On the other side of the bridge there were a few more statues in a park, probably statues of Jizu or else another boatsu.
The snow had become particularly heavy.
I had wanted to explore the Nikko Botanical Gardens but unfortunately they were closed (probably due to the conditions) so I walked on. The entrance to the Hachiman Shrine is just over the road on the left. I was glad I was not driving, more of that in the next post.
The entrance to the Hachiman Shrine.
In the grounds of the Hachiman Shrine, this is a minimalist sculpture to the Japanese God of Gardening, dating to the Heisei era.
This boatsu, covered in snow and also at the right of the previous picture, is sitting on a lotus leaf. Being brass, it has weathered much better than the stone statues.
Meiji Restoration and modern period (1868-1990)

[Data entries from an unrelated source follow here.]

Relaxed structures: P-3m1 TiSe2(0001) on Fd-3m Bi2Ru2O7(111)

4 cells of TiSe2(0001) on 1 of Bi2Ru2O7(111), with [1-210] along [10-1]; the film is strained by +2.4% and +2.4% in the plane and −1.1% along its normal. The learned potential PET-MAD placed the film on the substrate, for up to three pairs of terminations. DFT then relaxed up to 6 Å on each side of the interface, with the rest of the substrate held and the rest of the film rigid, and the same atoms of each slab alone.

The interface (8 Bi, 28 O, 8 Ru, 16 Se and 8 Ti atoms), relaxed in r2SCAN+rVV10:
68
Lattice="7.2593 0 0 -3.6296 6.2867 0 0 0 35.84" pbc="T T F"
O 5.033 1.269 7.119
O 2.199 1.258 7.192
O 3.65 3.831 7.344
O 0.179 4.093 7.253
Bi 0.355 2.033 7.979
Ru 3.763 1.996 8.097
Bi -1.75 4.957 8.223
Bi 1.903 5.022 8.213
O -3.47 6.219 8.925
O 2.077 2.939 9.193
O 5.077 2.94 9.249
O 3.639 0.505 9.294
O -1.434 5.004 10.634
O 1.457 5.019 10.666
O -0.003 2.451 10.757
Ru 3.637 0 11.132
Bi 0.03 0.156 11.088
Ru 5.424 3.129 11.168
Ru 1.812 3.15 11.179
O 2.121 1.221 11.634
O 3.622 3.689 11.598
O 5.122 1.224 11.658
O -1.496 3.313 13.113
O 1.5 3.346 13.103
O -0.025 5.878 13.073
O 0.025 0.005 13.387
Bi 1.889 1.004 14.03
Bi 5.482 1.09 14.11
Ru 0.013 4.175 14.116
Bi 3.62 4.172 14.069
O 3.647 2.106 15
O -0.001 2.418 15.091
O -1.518 5.07 15.08
O 1.539 5.062 15.082
O 5.821 0.838 16.735
O 3.646 4.631 16.727
O 1.51 0.861 16.778
Ru 0.002 2.135 17.018
Ru -1.776 5.202 17.011
Ru 1.813 5.227 16.987
Bi 3.523 2.008 17.168
O 1.5 3.34 17.276
O -1.354 3.397 17.265
O 0.016 5.914 17.266
Se 0.015 2.035 19.732
Se -1.849 5.265 19.732
Se 1.877 5.264 19.723
Se 3.647 2.095 19.985
Ti 0.015 4.186 21.195
Ti 1.803 1.026 21.34
Ti 5.492 1.019 21.339
Ti 3.64 4.227 21.342
Se -1.765 3.163 22.738
Se 1.79 3.164 22.743
Se 0.014 6.241 22.744
Se -3.614 6.284 22.823
Se 0.013 2.105 25.78
Se 3.642 2.105 25.78
Se -1.802 5.248 25.78
Se 1.828 5.248 25.78
Ti 1.837 1.046 27.27
Ti 5.466 1.046 27.27
Ti 0.022 4.189 27.27
Ti 3.652 4.189 27.27
Se 0.015 0.009 28.756
Se 3.645 0.009 28.756
Se -1.799 3.152 28.756
Se 1.83 3.152 28.756

The strained slab of P-3m1 TiSe2(0001) alone (16 Se and 8 Ti atoms), relaxed in r2SCAN+rVV10:
24
Lattice="7.2593 0 0 -3.6296 6.2867 0 0 0 22.4" pbc="T T F"
Se 0.02 2.103 6.64
Se 3.652 2.113 6.642
Se 1.833 5.249 6.64
Se -1.792 5.253 6.642
Ti 1.833 1.07 8.131
Ti 5.484 1.084 8.131
Ti 0.036 4.239 8.13
Ti 3.657 4.201 8.13
Se 0.021 0.02 9.615
Se 3.648 0.012 9.617
Se -1.799 3.158 9.617
Se 1.837 3.162 9.615
Se 0.021 2.117 12.669
Se 3.651 2.117 12.669
Se -1.794 5.26 12.669
Se 1.836 5.26 12.669
Ti 1.845 1.058 14.159
Ti 5.475 1.058 14.159
Ti 0.03 4.201 14.159
Ti 3.66 4.201 14.159
Se 0.024 0.021 15.645
Se 3.654 0.021 15.645
Se -1.791 3.164 15.645
Se 1.839 3.164 15.645

The interface (8 Bi, 28 O, 8 Ru, 16 Se and 8 Ti atoms), relaxed in r2SCAN+rVV10:
68
Lattice="7.2593 0 0 -3.6296 6.2867 0 0 0 35.84" pbc="T T F"
O -1.335 5.053 6.949
O 1.497 5.06 6.927
O 0.074 2.598 6.968
Bi 3.403 6.183 6.967
Ru -1.693 3.223 7.333
O 5.162 1.256 7.392
Ru 1.819 3.17 7.394
O 3.666 3.843 7.38
Ru 0.018 6.275 7.394
O 2.302 1.332 7.849
O 3.614 6.281 9.047
O -1.49 3.326 9.24
O 1.535 3.338 9.287
O 0.022 5.948 9.286
Bi 1.84 1.062 10.11
Ru 0.012 4.2 10.219
Bi 5.561 1.068 10.372
Bi 3.681 4.293 10.384
O 3.661 2.12 10.866
O -0.034 2.484 11.255
O -1.491 5.014 11.259
O 1.513 5.06 11.261
O 5.776 0.886 12.685
O 3.629 4.594 12.66
O 1.476 0.872 12.793
Ru 0.018 2.099 13.243
Ru -1.796 5.265 13.188
Ru 1.796 5.26 13.187
Bi 3.577 1.973 13.354
O 0.014 5.855 13.45
O 1.49 3.352 13.737
O -1.477 3.353 13.759
O 2.32 5.381 15.043
O -0.051 1.579 15.053
O -2.272 5.435 15.058
O 3.634 2.035 15.536
Bi -1.777 3.512 16.098
Bi 1.824 3.573 16.146
Ru 0.056 0.077 16.188
O 0.029 4.874 16.653
O 3.624 4.527 17.049
O 5.849 0.812 17.164
Bi 3.717 0.572 17.331
O 1.311 0.725 17.287
Se 1.811 2.644 20.052
Se 5.423 2.645 20.051
Se -0.01 5.762 20.147
Se 3.617 5.787 20.076
Ti -0.009 1.616 21.585
Ti 3.615 1.618 21.601
Ti -1.893 4.732 21.562
Ti 1.845 4.73 21.577
Se 1.797 0.555 23.046
Se 5.428 0.556 23.045
Se -0.015 3.69 23.038
Se 3.615 3.69 23.087
Se 1.789 2.689 26.083
Se 5.418 2.689 26.083
Se -0.026 5.832 26.083
Se 3.604 5.832 26.083
Ti -0.017 1.63 27.572
Ti 3.613 1.63 27.572
Ti -1.831 4.773 27.572
Ti 1.798 4.773 27.572
Se 1.792 0.593 29.058
Se 5.421 0.593 29.058
Se -0.023 3.736 29.058
Se 3.606 3.736 29.058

Commodore Perry steamed into Yokahama Harbour in 1854 and forced the opening up of Japan to trade. Attempted armed resistance merely demonstrated how far behind the West Japan had fallen in its military capacity. This led to a gradual breakdown of Tokugawa authority and sporadic mini-rebellions until the final eclipse of the Tokugawa government with the Meiji Restoration in 1868. This then produced a remarkable series of changes.

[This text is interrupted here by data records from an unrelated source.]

Relaxed structures: Mg4STe3

In Mg4STe3, one S atom in 4 was replaced by Cl, As or Sb. All runs used one cell of 32 atoms, in which the atoms and the lattice relaxed.

Cl substituting for S in Mg4STe3 (Pmn21), 1 in 4, relaxed in r2SCAN:
32
Lattice="0 7.6961 7.2354 0 -7.6971 7.2365 8.9308 0.0005 -7.236" pbc="T T T"
Te 6.703 -2.512 -0.811
Te 4.482 1.199 -0.824
Mg 6.726 -5.158 0.043
Mg 6.87 2.459 -0.037
Mg 4.453 -1.335 0.342
Te 6.679 -5.155 2.83
S 4.466 -1.322 2.816
Te 2.252 2.541 2.829
Te 6.656 2.554 2.771
S 4.464 6.375 2.816
Te 0 -1.235 2.851
Mg 4.461 -6.672 3.616
Mg 2.418 -2.475 3.626
Mg 6.518 -2.468 3.625
Mg 4.47 1.025 3.615
Mg 2.413 5.228 3.624
Mg 6.512 5.221 3.625
Mg 0 1.334 3.953
Cl 0 -6.357 6.4
Te 2.228 -2.513 6.425
Te 6.707 -2.547 6.424
Te 4.449 1.199 6.412
S 0 1.311 6.426
Te 2.224 5.15 6.423
Mg 0 -1.029 7.237
Mg 2.061 2.458 7.199
Mg 2.205 -5.159 7.279
Mg 0 6.549 7.303
Mg 4.477 -1.335 7.578
Te 0 -1.245 10.041
Te 2.275 2.553 10.007
Mg 0 1.353 11.009

Cl substituting for S in Mg4STe3 (Pmn21), 1 in 4, relaxed in PBEsol:
32
Lattice="0 7.6759 7.1798 0 -7.6785 7.1826 8.9316 0.0013 -7.1812" pbc="T T T"
Te 6.71 -2.496 -0.8
Te 4.48 1.199 -0.811
Mg 6.735 -5.146 0.028
Mg 6.869 2.451 -0.046
Mg 4.456 -1.33 0.338
Te 6.683 -5.151 2.815
S 4.467 -1.325 2.8
Te 0 -1.231 2.831
Te 2.248 2.527 2.813
Te 6.656 2.545 2.758
S 4.465 6.353 2.799
Mg 4.463 -6.661 3.584
Mg 2.415 -2.464 3.59
Mg 6.517 -2.466 3.588
Mg 4.469 1.017 3.582
Mg 2.415 5.211 3.586
Mg 6.516 5.213 3.588
Mg 0 1.329 3.928
Cl 0 -6.34 6.356
Te 2.222 -2.497 6.381
Te 6.704 -2.539 6.378
Te 4.451 1.198 6.37
S 0 1.313 6.388
Te 2.227 5.138 6.377
Mg 2.063 2.45 7.135
Mg 2.197 -5.147 7.21
Mg 0 -1.019 7.186
Mg 0 6.533 7.234
Mg 4.476 -1.332 7.519
Te 2.276 2.544 9.939
Te 0 -1.251 9.98
Mg 0 1.347 10.924

As substituting for S in Mg4STe3 (Pmn21), 1 in 4, spin-polarized, relaxed in r2SCAN:
32
Lattice="0 7.6232 7.0868 0 -7.7997 7.2778 8.9523 0.0882 -7.1823" pbc="T T T"
Te 4.568 1.17 -0.846
Te 6.723 -2.538 -0.732
Mg 6.906 2.476 -0.062
Mg 6.732 -5.249 -0.021
Mg 4.456 -1.361 0.34
Te 2.237 2.517 2.717
Te 6.639 2.555 2.725
S 4.467 6.362 2.716
Te 6.716 -5.194 2.812
S 4.485 -1.349 2.811
Te 0 -1.324 2.93
Mg 4.452 1.012 3.544
Mg 2.391 5.22 3.503
Mg 4.501 -6.699 3.64
Mg 6.561 -2.492 3.598
Mg 6.5 5.214 3.568
Mg 2.453 -2.497 3.664
Mg 0 1.297 3.868
Te 4.384 1.081 6.336
Te 2.229 5.043 6.302
Te 6.723 -2.668 6.397
S 0 1.225 6.355
As 0 -6.555 6.534
Te 2.23 -2.626 6.451
Mg 2.047 2.388 7.12
Mg 2.22 -5.337 7.161
Mg 0 -1.111 7.215
Mg 0 6.451 7.243
Mg 4.496 -1.449 7.523
Te 2.313 2.466 9.907
Te 0 -1.247 10.05
Mg 0 1.422 11.005

As substituting for S in Mg4STe3 (Pmn21), 1 in 4, spin-polarized, relaxed in PBEsol:
32
Lattice="0 7.601 7.0072 0 -7.8011 7.222 8.9316 0.1 -7.1146" pbc="T T T"
Te 4.555 1.17 -0.829
Te 6.71 -2.526 -0.702
Mg 6.89 2.47 -0.07
Mg 6.735 -5.238 -0.035
Mg 4.434 -1.358 0.335
Te 2.231 2.507 2.687
Te 6.624 2.55 2.708
S 4.458 6.349 2.686
Te 6.7 -5.194 2.794
S 4.474 -1.352 2.794
Te 0 -1.343 2.911
Mg 2.384 5.208 3.437
Mg 6.548 -2.493 3.545
Mg 4.442 1.007 3.502
Mg 6.482 5.206 3.529
Mg 4.489 -6.694 3.61
Mg 2.45 -2.495 3.637
Mg 0 1.282 3.815
Te 2.225 5.012 6.225
Te 6.707 -2.689 6.333
Te 4.377 1.07 6.285
S 0 1.214 6.292
Te 2.222 -2.626 6.412
As 0 -6.571 6.507
Mg 2.041 2.37 7.045
Mg 2.197 -5.338 7.079
Mg 0 -1.107 7.146
Mg 0 6.418 7.144
Mg 4.498 -1.458 7.45
Te 2.308 2.45 9.822
Te 0 -1.251 9.971
Mg 0 1.414 10.93

Sb substituting for S in Mg4STe3 (Pmn21), 1 in 4, spin-polarized, relaxed in r2SCAN:
32
Lattice="0 7.6371 7.1682 0 -7.7906 7.3335 8.9951 0.0767 -7.2509" pbc="T T T"
Te 4.621 1.15 -0.867
Te 6.727 -2.538 -0.747
Mg 6.944 2.474 -0.103
Mg 6.623 -5.21 0.074
Mg 4.472 -1.359 0.362
Te 6.641 2.575 2.68
S 4.509 -1.342 2.84
Te 2.27 2.537 2.808
S 4.486 6.372 2.758
Te 6.725 -5.177 2.89
Te 0 -1.349 3.03
Mg 6.6 -2.462 3.645
Mg 4.496 1.019 3.59
Mg 6.509 5.202 3.628
Mg 2.395 5.251 3.562
Mg 4.499 -6.695 3.673
Mg 2.486 -2.512 3.711
Mg 0 1.303 3.902
Te 4.374 1.074 6.384
S 0 1.227 6.398
Te 2.242 5.069 6.372
Sb 0 -6.514 6.525
Te 2.268 -2.614 6.504
Te 6.753 -2.645 6.454
Mg 2.051 2.397 7.148
Mg 0 -1.126 7.247
Mg 2.372 -5.287 7.325
Mg 0 6.361 7.435
Mg 4.524 -1.436 7.613
Te 2.354 2.498 9.931
Te 0 -1.256 10.076
Mg 0 1.448 10.923

Sb substituting for S in Mg4STe3 (Pmn21), 1 in 4, spin-polarized, relaxed in PBEsol:
32
Lattice="0 7.5967 7.1173 0 -7.7631 7.2961 8.9709 0.0832 -7.2067" pbc="T T T"
Te 4.611 1.137 -0.859
Te 6.714 -2.537 -0.727
Mg 6.926 2.469 -0.125
Mg 6.614 -5.206 0.086
Mg 4.458 -1.364 0.364
Te 6.617 2.569 2.648
S 4.471 6.34 2.74
S 4.499 -1.34 2.829
Te 2.268 2.523 2.804
Te 6.703 -5.157 2.893
Te 0 -1.363 3.038
Mg 2.382 5.235 3.523
Mg 6.589 -2.444 3.612
Mg 4.493 1.014 3.565
Mg 6.481 5.175 3.609
Mg 4.478 -6.666 3.655
Mg 2.49 -2.505 3.699
Mg 0 1.292 3.869
Te 4.36 1.054 6.348
Te 2.23 5.051 6.321
Te 6.741 -2.629 6.41
S 0 1.216 6.353
Sb 0 -6.499 6.477
Te 2.257 -2.62 6.479
Mg 2.045 2.386 7.081
Mg 0 -1.123 7.195
Mg 2.357 -5.289 7.292
Mg 0 6.334 7.401
Mg 4.513 -1.447 7.57
Te 2.354 2.486 9.854
Te 0 -1.246 10.015
Mg 0 1.456 10.854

By 1871, all daimyo had surrendered their lands to the Emperor, creating the first centralised political system in Japanese history. A national army was created from 1873 along Western lines, open to all social classes. In 1868 there were nearly two million samurai in Japan. Their rights were slowly restricted until they were forbidden to wear their distinctive hairstyles and carry swords and their identity as a military class was abolished. Rebellions proved ineffective.
Some Buddhist sects were seen as closely associated with the Tokugawa regime so some sects and temples were suppressed and Shinto was separated out from Buddhism. The Fuke sect was banned altogether. These were monks who wandered around Japan wearing a basket over their head and playing a flute. It sounds like an urban myth but it’s not. They were a Zen sect who believed in direct spiritual experience by playing a flute while separated from the distractions of the outside world. The problem was that there had been many samurai and Tokugawa spies passing themselves off as such monks.
During the Meiji period, Japan systematically adopted Western practices in education and in social, industrial and military organisation. They won a war with China in 1895 and one with Russia in 1906 and were allies with Britain during the First World War. The period of liberal democracy in the 1920s morphed into military dictatorship and war. After the Second World War there was a time of hardship and some significant social unrest until Japan became perhaps the World’s most successful economic powerhouse, at least until the end of the 1980s.